Fonterra's plans to expand in China with more farms, an ultra heat-treated milk plant and branded baby formula remained on track, he added.
Units in Fonterra's Shareholders Fund, which offer outside investors exposure to the cooperative's farmer shareholder dividends, rose 1.15 percent to NZ$7.03, and have erased almost all of their losses since news of the scare first broke.
Questions remained over Fonterra's promptness in disclosing the contamination issue and its dealings with the Ministry of Primary Industries (MPI).
"There's definitely some time there that we're not happy with - how long it took to get to work with the MPI, to give them some information, so this is going to be part of our review," said Gary Romano, Fonterra's managing director of New Zealand Milk Products.
The MPI, which has dispatched people to work in Fonterra offices to oversee the crisis response, said it was asking questions about the reporting timeline and Fonterra's processes.
Finance Minister Bill English told parliament earlier that the scare did not appear to have had much impact on the economy, but would need careful handling if Fonterra and New Zealand were to continue to benefit from high commodity prices.
But Trade Minister Tim Groser said New Zealand had a lot of work to do to regain trust among global customers. "The market is being very measured in its reaction, in the same way that Chinese authorities have been very measured in their actions," he told Radio New Zealand.
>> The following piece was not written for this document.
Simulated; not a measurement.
{"material": "amorphous SiO₂/largely crystalline HfO₂ with an oxide layer of 75% La and 25% Al", "family": "dipole layers between amorphous silica and largely crystalline hafnia", "design": {"dopant": "La", "codopant": "Al", "share": 25}, "added_cations_1e14_per_cm2": {"Al": 1.81, "La": 5.44}, "method": "Learned potentials made this structure. NEP89 quenched the two films, and PET-MAD relaxed them, and then, with every mass set to 25 u, melted the middle of the stack at 5000 K, held it at 3200 K for 4.5 ps, cooled it to 1400 K in 9 ps and then to 100 K, and relaxed it. r²SCAN at 500 eV (PAW, Γ point, dipole correction) then relaxed it for up to 12 steps, towards 0.12 eV/Å. Atoms tagged 0 stayed where the potentials put them, and those tagged 2 moved as one body. The undoped stacks' and crystalline oxides' values were calculated beforehand in the DFT code, with the same PAW files. A threshold shift is the vacuum step of a blank, which is the same stack with a layer of HfO₂, less this stack's.", "check_against_measurements": "This method missed its check: for six elements, differences between mean shifts were 0.32 V off, where 0.25 was allowed and predicting no change gives 0.44. That supports a large change's direction, and not its size. The other quantities are unchecked. Measured with Al alone, in other stacks: +40 mV for each 10¹⁴/cm² (Suarez-Segovia et al., IEEE Electron Device Letters), and +0.12 V for 0.56 nm of its oxide (Zheng et al., IEEE Transactions on Electron Devices, 2022).", "limits": "There is no silicon channel, gate metal or fixed charge, and the layer was put at the interface by hand. The potentials have no explicit long-range electrostatics. PET-MAD's energies favour large dipoles more than r²SCAN's do, so it probably exaggerates differences between layers. The slab's free faces can set its gap. The melt's height is fixed by an assumed volume for each oxide, which the added thickness mostly repeats.", "note": "This is one small glass. Its step scatters from glass to glass by 0.6 to 1.2 V, depending on the layer, so only the mean of many is a prediction. A state's shares are as the DFT code divides it among the atoms, and another division would give other shares.", "zero_of_the_shifts": "The blank only adds HfO₂ to HfO₂, which should shift nothing, yet its vacuum step lies 0.26 ± 0.05 V from that of the stack with no layer, for an unknown cause. So the zero of these shifts is unsure by about that much, and those from the blank were mostly more negative than the measured ones.", "threshold_shift_of_all_cells_V": {"mean": -0.486, "standard_error": 0.073, "cells": 128, "mean_from_the_stack_with_no_layer": -0.221}, "r2SCAN": {"vacuum_step_hafnia_less_silica_eV": -1.066, "slab_gap_eV": 4.094, "highest_filled_state_shares": {"O": 0.94, "Si": 0.0, "Hf": 0.05, "Al": 0.0, "La": 0.01}, "lowest_empty_state_shares": {"O": 0.43, "Si": 0.0, "Hf": 0.57, "Al": 0.0, "La": 0.01}, "threshold_shift_V": -0.775, "largest_force_left_eV_per_angstrom": 0.102, "dopants": {"Al": {"effective_coordination_number": 3.97, "oxygen_bond_angstrom": 1.773, "share_of_its_oxygens_on_Si": 0.57, "share_of_its_oxygens_on_Hf": 0.14}, "La": {"effective_coordination_number": 4.7, "oxygen_bond_angstrom": 2.392, "share_of_its_oxygens_on_Si": 0.33, "share_of_its_oxygens_on_Hf": 0.63}}, "Si_O_Si_bridges": 42, "oxygens_on_one_Si": 12, "O_O_bonds": 0}, "structure_from_the_learned_potentials": {"cell_angstrom": [10.5, 10.5, 29.0], "elements": "O Si O Si O O Si Si O Si O Si O O O O Si O O O O Si Si O O O Si O O O O O Si O O O O Si O O O O Si O O Si Si Si O O O Si O O Si O O O O O O Si Si O O O O O Si Si Si Si O Hf O O Hf O O O Hf Hf O O O Hf O Hf O Hf O O Hf O O O O Hf O O O O O Hf Hf O O Hf Hf O O Hf Hf O Hf O O Hf O O O O O O O O Hf O Hf O Hf O O O O O O Hf O O O Hf Hf Hf O Al O La O O La Al O La La O O O O O O La La O", "tags": "00111000011111000101011110011001010101110110101111110011011000000000001111222222211212111121222212111111212122222222212111122221112212121111211111111111111111111111", "positions_angstrom": [[10.264, 2.8, 5.359], [2.263, 7.018, 6.903], [2.579, 4.392, 12.987], [9.694, 9.211, 14.098], [1.07, 8.071, 10.39], [3.798, 2.827, 8.148], [10.419, 5.594, 7.398], [8.931, 3.667, 5.867], [3.517, 6.931, 5.9], [4.555, 8.667, 11.652], [5.428, 1.752, 9.87], [3.934, 2.36, 9.672], [6.879, 5.529, 12.589], [4.898, 10.02, 10.837], [2.628, 7.058, 8.483], [5.298, 7.05, 7.724], [6.586, 6.3, 8.316], [9.095, 7.756, 14.612], [7.691, 7.498, 8.381], [8.947, 6.704, 10.608], [1.378, 5.684, 6.72], [9.62, 2.702, 11.47], [7.992, 0.088, 12.043], [9.148, 2.629, 9.902], [3.782, 8.981, 13.036], [4.754, 1.205, 6.207], [3.985, 2.627, 6.544], [0.744, 0.031, 10.978], [2.428, 1.219, 12.871], [5.816, 10.239, 8.177], [1.142, 0.468, 5.989], [6.727, 0.154, 12.999], [9.658, 3.0, 8.429], [7.406, 0.023, 10.472], [2.437, 2.69, 5.995], [2.071, 5.714, 10.743], [10.167, 6.987, 8.175], [5.93, 6.194, 11.409], [3.718, 3.603, 10.654], [9.02, 9.38, 12.561], [7.506, 3.908, 5.081], [0.757, 2.529, 11.524], [5.951, 0.199, 9.775], [3.308, 9.922, 7.299], [8.889, 1.448, 12.168], [5.055, 7.336, 6.137], [0.46, 9.468, 9.812], [9.058, 7.544, 9.248], [6.276, 5.817, 9.867], [9.463, 4.005, 12.397], [9.416, 9.099, 9.548], [3.15, 4.799, 11.544], [1.452, 8.335, 6.395], [1.031, 9.946, 8.395], [2.334, 7.155, 10.041], [2.793, 1.321, 10.161], [5.306, 8.948, 5.913], [3.626, 7.845, 10.646], [5.939, 7.789, 11.735], [5.923, 6.235, 5.271], [10.247, 4.506, 8.581], [1.723, 9.815, 6.974], [6.281, 4.722, 5.842], [6.855, 5.044, 7.332], [4.933, 3.802, 5.914], [8.547, 2.899, 7.25], [9.44, 5.187, 6.177], [0.447, 2.175, 7.844], [0.943, 2.064, 6.274], [4.836, 10.209, 6.871], [1.743, 1.232, 11.409], [6.24, 4.803, 14.029], [3.074, 8.888, 15.864], [9.223, 9.295, 19.158], [0.644, 6.39, 23.855], [0.639, 8.832, 23.917], [9.393, 2.444, 23.494], [2.39, 6.439, 21.897], [4.139, 6.389, 23.854], [2.391, 1.192, 21.913], [2.39, 7.685, 23.486], [8.192, 4.026, 16.742], [9.047, 0.819, 18.216], [9.39, 9.164, 22.104], [8.618, 6.0, 17.592], [5.893, 2.444, 23.494], [6.106, 0.589, 17.805], [5.822, 0.954, 19.707], [2.523, 7.44, 18.586], [2.434, 5.921, 19.682], [5.887, 6.443, 21.896], [8.397, 8.974, 17.368], [0.643, 5.027, 22.379], [2.391, 3.91, 22.097], [7.642, 8.832, 23.919], [0.641, 3.589, 23.913], [7.732, 10.495, 20.278], [9.39, 7.688, 23.487], [10.219, 3.924, 16.139], [10.292, 7.604, 19.089], [3.407, 0.387, 18.205], [6.23, 4.283, 17.672], [4.652, 2.582, 19.449], [9.176, 6.03, 19.536], [4.141, 10.278, 22.395], [0.288, 10.332, 20.184], [9.394, 6.44, 21.9], [4.558, 9.804, 16.861], [7.642, 10.28, 22.397], [5.892, 3.914, 22.1], [7.642, 1.147, 23.872], [2.391, 2.442, 23.495], [0.641, 10.279, 22.396], [9.395, 3.91, 22.095], [7.644, 5.026, 22.376], [0.644, 1.145, 23.871], [4.139, 8.83, 23.915], [0.678, 3.58, 17.937], [4.142, 1.144, 23.87], [0.569, 9.693, 17.595], [4.365, 5.412, 20.185], [9.2, 3.718, 18.652], [0.827, 9.023, 14.061], [5.892, 9.168, 22.107], [7.644, 3.589, 23.91], [5.892, 1.196, 21.913], [5.89, 7.686, 23.486], [0.658, 2.279, 19.483], [9.136, 1.871, 19.867], [7.494, 5.206, 20.32], [4.141, 5.026, 22.378], [2.39, 9.165, 22.104], [7.217, 2.532, 19.95], [9.392, 1.191, 21.914], [6.305, 9.522, 15.771], [7.639, 6.392, 23.85], [5.436, 8.083, 18.086], [1.479, 0.564, 18.592], [0.536, 5.199, 20.135], [1.526, 2.011, 17.019], [4.14, 3.587, 23.911], [7.836, 0.285, 16.486], [5.786, 7.986, 20.008], [5.955, 4.119, 19.597], [4.472, 5.67, 11.842], [3.262, 5.3, 14.43], [4.778, 9.768, 20.205], [4.081, 2.737, 17.06], [7.515, 5.085, 15.044], [2.796, 3.91, 15.439], [1.06, 7.718, 16.874], [2.531, 8.464, 14.219], [2.369, 4.583, 18.191], [7.135, 7.374, 16.31], [1.147, 2.751, 14.482], [7.685, 2.252, 16.15], [4.995, 5.69, 14.612], [4.275, 0.979, 15.651], [5.751, 3.314, 13.781], [9.235, 10.457, 15.023], [2.278, 6.735, 14.504], [4.86, 1.21, 13.463], [9.308, 6.234, 12.698], [7.735, 7.851, 19.846]]}, "structure_after_r2SCAN": {"cell_angstrom": [10.5, 10.5, 29.0], "elements": "O Si O Si O O Si Si O Si O Si O O O O Si O O O O Si Si O O O Si O O O O O Si O O O O Si O O O O Si O O Si Si Si O O O Si O O Si O O O O O O Si Si O O O O O Si Si Si Si O Hf O O Hf O O O Hf Hf O O O Hf O Hf O Hf O O Hf O O O O Hf O O O O O Hf Hf O O Hf Hf O O Hf Hf O Hf O O Hf O O O O O O O O Hf O Hf O Hf O O O O O O Hf O O O Hf Hf Hf O Al O La O O La Al O La La O O O O O O La La O", "tags": "00111000011111000101011110011001010101110110101111110011011000000000001111222222211212111121222212111111212122222222212111122221112212121111211111111111111111111111", "positions_angstrom": [[10.264, 2.8, 5.359], [2.263, 7.018, 6.903], [2.558, 4.397, 12.897], [9.832, 9.206, 13.891], [1.078, 8.032, 10.396], [3.798, 2.827, 8.148], [10.419, 5.594, 7.398], [8.931, 3.667, 5.867], [3.517, 6.931, 5.9], [4.646, 8.644, 11.564], [5.516, 1.769, 9.847], [4.001, 2.316, 9.643], [6.873, 5.381, 12.437], [5.033, 10.002, 10.791], [2.628, 7.058, 8.483], [5.298, 7.05, 7.724], [6.586, 6.3, 8.316], [9.289, 7.751, 14.466], [7.691, 7.498, 8.381], [8.92, 6.641, 10.576], [1.378, 5.684, 6.72], [9.746, 2.685, 11.384], [8.128, 0.093, 11.939], [9.079, 2.675, 9.886], [3.92, 9.024, 12.943], [4.754, 1.205, 6.207], [3.985, 2.627, 6.544], [0.802, -0.007, 10.947], [2.43, 1.26, 12.738], [5.816, 10.239, 8.177], [1.142, 0.468, 5.989], [6.884, 0.228, 12.906], [9.658, 3.0, 8.429], [7.519, 0.068, 10.377], [2.437, 2.69, 5.995], [2.105, 5.659, 10.627], [10.167, 6.987, 8.175], [5.926, 6.128, 11.335], [3.758, 3.513, 10.67], [9.097, 9.324, 12.392], [7.506, 3.908, 5.081], [0.865, 2.547, 11.15], [6.048, 0.222, 9.735], [3.308, 9.922, 7.299], [9.112, 1.388, 12.082], [5.055, 7.336, 6.137], [0.475, 9.426, 9.805], [9.058, 7.519, 9.252], [6.255, 5.737, 9.81], [9.682, 3.899, 12.441], [9.433, 9.066, 9.548], [3.15, 4.755, 11.464], [1.452, 8.335, 6.395], [1.031, 9.946, 8.395], [2.352, 7.141, 10.032], [2.92, 1.196, 10.072], [5.306, 8.948, 5.913], [3.646, 7.858, 10.606], [5.993, 7.72, 11.659], [5.923, 6.235, 5.271], [10.247, 4.506, 8.581], [1.723, 9.815, 6.974], [6.281, 4.722, 5.842], [6.855, 5.044, 7.332], [4.933, 3.802, 5.914], [8.547, 2.899, 7.25], [9.44, 5.187, 6.177], [0.447, 2.175, 7.844], [0.943, 2.064, 6.274], [4.836, 10.209, 6.871], [1.8, 1.218, 11.262], [6.261, 4.773, 13.917], [3.138, 8.918, 15.667], [9.347, 9.347, 18.832], [0.767, 6.427, 23.492], [0.761, 8.868, 23.554], [9.516, 2.48, 23.131], [2.512, 6.476, 21.533], [4.262, 6.425, 23.49], [2.513, 1.228, 21.549], [2.512, 7.722, 23.122], [8.346, 4.067, 16.473], [9.161, 0.873, 17.895], [9.513, 9.201, 21.74], [8.728, 6.067, 17.277], [6.015, 2.48, 23.131], [6.199, 0.703, 17.45], [5.932, 1.001, 19.365], [2.63, 7.466, 18.224], [2.579, 5.982, 19.342], [6.01, 6.48, 21.533], [8.48, 9.027, 17.068], [0.766, 5.063, 22.015], [2.513, 3.946, 21.734], [7.764, 8.868, 23.556], [0.764, 3.625, 23.55], [7.844, 10.547, 19.929], [9.513, 7.724, 23.124], [10.371, 4.078, 15.917], [10.395, 7.644, 18.774], [3.514, 0.452, 17.918], [6.361, 4.298, 17.34], [4.765, 2.638, 19.151], [9.285, 6.071, 19.207], [4.263, 10.315, 22.032], [0.419, 10.358, 19.86], [9.516, 6.476, 21.537], [4.639, 9.83, 16.596], [7.765, 10.316, 22.034], [6.015, 3.951, 21.736], [7.765, 1.183, 23.508], [2.514, 2.478, 23.132], [0.763, 10.315, 22.032], [9.517, 3.946, 21.732], [7.767, 5.062, 22.013], [0.767, 1.181, 23.508], [4.262, 8.867, 23.552], [0.829, 3.668, 17.724], [4.265, 1.181, 23.507], [0.638, 9.739, 17.306], [4.524, 5.526, 19.83], [9.313, 3.782, 18.371], [0.955, 9.067, 13.836], [6.015, 9.205, 21.744], [7.767, 3.625, 23.546], [6.014, 1.232, 21.549], [6.013, 7.723, 23.122], [0.761, 2.317, 19.207], [9.237, 1.924, 19.536], [7.598, 5.253, 19.974], [4.263, 5.062, 22.015], [2.512, 9.201, 21.741], [7.321, 2.582, 19.61], [9.514, 1.227, 21.551], [6.382, 9.547, 15.498], [7.762, 6.428, 23.486], [5.537, 8.111, 17.786], [1.579, 0.616, 18.27], [0.671, 5.224, 19.742], [1.579, 2.064, 16.752], [4.263, 3.624, 23.548], [7.93, 0.325, 16.177], [5.899, 7.988, 19.707], [6.064, 4.16, 19.258], [4.451, 5.661, 11.767], [3.308, 5.326, 14.295], [4.894, 9.798, 19.854], [4.231, 2.77, 16.738], [7.612, 5.124, 14.8], [2.854, 3.964, 15.302], [1.077, 7.733, 16.554], [2.625, 8.496, 14.035], [2.573, 4.574, 17.941], [7.179, 7.411, 16.071], [1.168, 2.74, 14.36], [7.939, 2.298, 15.819], [5.055, 5.714, 14.484], [4.325, 0.962, 15.352], [5.739, 3.285, 13.787], [9.372, 10.47, 14.772], [2.351, 6.775, 14.324], [4.908, 1.185, 13.203], [9.292, 6.128, 12.678], [7.837, 7.891, 19.525]]}, "run_times": ["melt and quench of 2 cells with the learned potential PET-MAD, 64 runs (164 atoms): 2,437 to 4,564 s each on 4 vCPUs (AMD EPYC, Intel Xeon).", "r²SCAN relaxation, 128 runs (164 atoms): 139 to 1,220 s each on 16 vCPUs (AMD EPYC, Intel Xeon).", "HSE06 single point, 4 runs (164 atoms): 522 to 1,167 s each on 16 vCPUs (AMD EPYC, Intel Xeon)."]}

At Fonterra's first international auction of its dairy products since news of the contamination - which didn't include those products connected with the scare - prices slipped 2.4 percent, but stayed near their recent high levels on the back of strong demand from growing middle classes in emerging economies.
The fortnightly auction, the biggest wholesale marketplace for milk powders and dairy produce, saw a near doubling in volumes made available.
US dairy futures fell on Tuesday, reversing recent gains, as traders unwound speculative bets that China may shun some dairy products from New Zealand, and instead buy from other countries, including the United States.
Fonterra said it was fined NZ$900,000 (US$705,000) by China's top economic planning agency after a review of pricing practices for consumer dairy products in mainland China. Five other companies were also penalized.